• Extract to read:

Kinda, but it's not an issue here because get_push_task() is only available when
CONFIG_SMP=y which makes p->migration_disabled available as well.

> And get_push_task() being called in pull_rt_task() has checked migration
> disable first and then call get_push_task(). That means this check in
> get_push_task() in patch is a second repeatly check.

No. The checks are for two different tasks...

Thanks,

tglx

2021-08-26 22:56:39

by Tao Zhou

[permalink] [raw]
Subject: Re: [PATCH] sched: Fix get_push_task() vs migrate_disable()

Hi Thomas,

On Thu, Aug 26, 2021 at 09:38:17PM +0200, Thomas Gleixner wrote:
> Tao,
>
> On Fri, Aug 27 2021 at 00:24, Tao Zhou wrote:
> > On Thu, Aug 26, 2021 at 03:37:38PM +0200, Sebastian Andrzej Siewior wrote:
> >> diff --git a/kernel/sched/sched.h b/kernel/sched/sched.h
> >> index e205b63d6db07..32a4945730a9b 100644
> >> --- a/kernel/sched/sched.h
> >> +++ b/kernel/sched/sched.h
> >> @@ -2259,6 +2259,9 @@ static inline struct task_struct *get_push_task(struct rq *rq)

• Exercise details: In the email thread about get_push_task() and migrate_disable(), which config setting makes p->migration_disabled available as well, please?

• Data shown:
formula & symmetry & case & method & remark & result & measured \\
\hline
hexagonal ordered TaAs0.5P0.5 & P-6m2 & - & PBE & - & bulk modulus 187 GPa & - \\
(100) monoclinic Cr3Fe2 surface & C2/m & d_slab = 5.7 Å & MEAM (force field) & - & surface energy 2.3 J/m² & - \\
rhombohedral PdNi & R-3m & Zn_Ni, 1 of 16 replaced & SCAN & - & density of states within about 0.4 eV of the Fermi level 0.514 states/eV per atom; spin polarisation near the Fermi level -32.54 %; largest spin moment on one atom 1.034 μB & - \\
In3GaAl2N6 & Cm & - & rSCAN & doubtful: it includes the strain energy of another functional's geometry & formation energy -0.6 eV per atom & - \\
BiTeCl & P63mc & sheet, 1 layer & PBE+D3(BJ) & doubtful & electron affinity 5.0 eV & - \\
Zr3TiTe4P2 & - & sheet & PBEsol & - & work function 5.1 eV & - \\
trigonal Mg3H4O5 & P-3m1 & V_H^× (site 1 of 2), relative to the pure elements, supercell of 48 atoms & PBE+D3(BJ) & - & formation energy 2.8 eV & - \\
matlockite-type SrFI & - & two-dimensional structure, thickness of 2 layers & PBE+D3 & - & ionization potential 6.7 eV & - \\
(11-20) hexagonal cadmium selenide surface & P63/mmc & d_slab = 10.2 Å & PBE & - & ionization potential 5.6 eV & CdSe (P63mc): ionisation energy 6.65 eV \\
β-molybdenum disilicide & P6222 & Li_i^×, Mo-rich case, periodic cell with 27 atoms & WC & doubtful: it includes the strain energy of another functional's geometry & formation energy 4.9 eV & - \\
orthorhombic HfZrTiN3 & Imm2 & - & PET-OMat-S (machine-learned potential) & - & volume 11 Å³ per atom & - \\
Cu3AgO2 & R-3m & - & MACE-MPA-0 (machine-learned potential) & - & formation energy -0.4 eV per atom & - \\
monoclinic Ga7AlSb2PAs5 & Pm & - & PBE & doubtful: it includes the strain energy of another functional's geometry & energy of mixing from Ga7AlP3As5 and Ga7AlSb3As5 in the Pm structure 11.74 meV/atom & - \\
GdLaO3 & P3m1 & - & PET-OMat-S+D3(BJ) (machine-learned potential) & - & volume 15 Å³ per atom & - \\
orthorhombic ordered Hf0.5Ti0.5Si & Pmn21 & Zr_Hf, dopant: Zr, 25% & PBE+rVV10L & - & density of states within about 0.4 eV of the Fermi level 0.362 states/eV per atom & - \\
tetragonal RhNiAl2 & P4/mmm & - & PET-OMat-S (machine-learned potential) & - & lowest optical phonon at the zone centre (negative if imaginary) 146.6 cm⁻¹ & - \\
(110) tetragonal ordered Hf0.5Zr0.5C surface & P4/mmm & d_slab = 9.3 Å & PBEsol & - & mean distance to the nearest neighbour 2.269 Å; distance between the film's outermost nuclei 6.975 Å; shortest distance between two atoms 2.204 Å & - \\
(100) monoclinic ordered Mg0.8Zn0.2S surface & C2/m & d_slab = 15.9 Å & HSE06@PBE & - & calculated band gap 2.3 eV & - \\
AuAg & - & (11-20) film, about 9 Å thick ({110} on the underlying cubic axes), with Pd for the outermost Ag & PBEsol & - & work function 4.9 eV & - \\
HfZr2N3 & I4/mmm & (001) surface, 13.6 Å film & PBEsol & - & density of states within about 0.2 eV of the Fermi level 0.320 states/eV per atom & - \\
(010) orthorhombic TiVSi4 surface & Amm2 & d_slab = 6.9 Å & PBEsol & - & mean distance to the nearest neighbour 2.440 Å; distance between the film's outermost nuclei 5.567 Å; shortest distance between two atoms 2.379 Å & - \\
(100) orthorhombic NaBiSSe surface & Pmn21 & d_slab = 6.3 Å & PBE0@PBE & - & calculated smallest direct gap 2.682 eV & - \\
rhombohedral ordered InSe0.5S0.5 & R3m & two-dimensional structure, layer number N = 1 & r2SCAN+D4 & doubtful & ionization potential 6.5 eV & - \\
(11-20) hexagonal BaCuP surface & P63/mmc & d_slab = 4.2 Å & PW91 & - & ionization potential 2.4 eV & - \\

Na3Ba3As2Bi (P-62m), at 3 GPa by evGW0@r²SCAN -> theoretical band gap 1.51 eV
Sr2UMgO6 (Fm-3m) by HSE06 -> theoretical band gap 4.16 eV
AuHg2AlSe4 (I-42m) by HSE06 -> theoretical band gap 0.37 eV
RhMnNi2Se8 (C2/m), at 1 GPa by r²SCAN+rVV10 (remark: not the ground state) -> theoretical band gap 0.00 eV
hexagonal NbB₂, (101̄0)-plane biaxial strain: +2.4% by HSE06 -> theoretical band gap 0.00 eV; vs observed: unstrained NbB2 (P6/mmm): band gap = 0 eV (a metal, no gap)
trigonal Li₃LuAs₂ (No. 164) by HSE06 -> theoretical band gap 0.67 eV
CCl3F3Si (C2/m) by r²SCAN+D3(BJ) -> theoretical band gap 6.83 eV
Lu2TeS (R-3m) by optB88-vdW -> theoretical band gap 0.00 eV
orthorhombic La₄NiPdN₄ (No. 65), (001)-plane biaxial strain: +1.2% by HSE06 -> theoretical band gap 0.00 eV
cubic Cu₃P (No. 221) by optB88-vdW -> theoretical band gap 0.87 eV
orthorhombic AlB₇N₈ (No. 44) by r²SCAN+rVV10 -> theoretical band gap 2.64 eV
Mn3Co2PtIr2 (Fmm2), on the lattice of Mn3Co2PtNi2 by HSE06 -> theoretical band gap 0.00 eV
tetragonal La₂PdMgSb₂O₂ (No. 115) by r2SCAN -> theoretical band gap 0.00 eV
tetragonal RbAlHf₂O₆ (No. 123) by HSE06 -> theoretical band gap 3.97 eV
tetragonal Ru₄Ni₅ (No. 139), in the unit cell of Ru₄Ir₅ by LDA -> theoretical band gap 0.00 eV
trigonal ordered Sr₀.₅Ca₀.₅O (No. 164), P3̄m1-type order, 12% pairs of dissimilar atoms by SCAN -> theoretical band gap 3.46 eV
monoclinic Zr₃Nb₅Si₈ (No. 6) by mBEEF -> theoretical band gap 0.00 eV
Sr2Rh2GeSi (P4mm), -3% biaxial strain in the (001) plane, other dimensions held by vdW-DF3-opt1 (remark: doubtful: it relaxed to a cell whose proportions differ from the given one's by over 8%) -> theoretical band gap 0.00 eV
tetragonal CS₂ (No. 136), pressure: 0.5 GPa by HSE06+D3 -> theoretical band gap 3.84 eV
Zr2FeIr (P4/mmm) by MN15-L -> theoretical band gap 0.00 eV
HfTa3SiC2 (Cmcm), on the lattice of HfZr3SiC2 by r2SCAN -> theoretical band gap 0.00 eV
hexagonal BS (No. 186) by BEEF-vdW -> theoretical band gap 0.00 eV; vs observed: BS (rhombohedral layered r-BS, R-3m): band gap = 3.1 eV (powder, 300 K, UV-visible absorption spectroscopy)
wolframite-type ScNbO₄ by PBEsol -> theoretical band gap 3.53 eV; vs observed: band gap = 4.8 eV (monoclinic wolframite-type, powder, UV-vis diffuse reflectance)
tetragonal SiGe₄C₃ (No. 121), (100)-plane biaxial strain: +1.5% by HSE06 -> theoretical band gap 0.99 eV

• Output for this task: CONFIG_SMP=y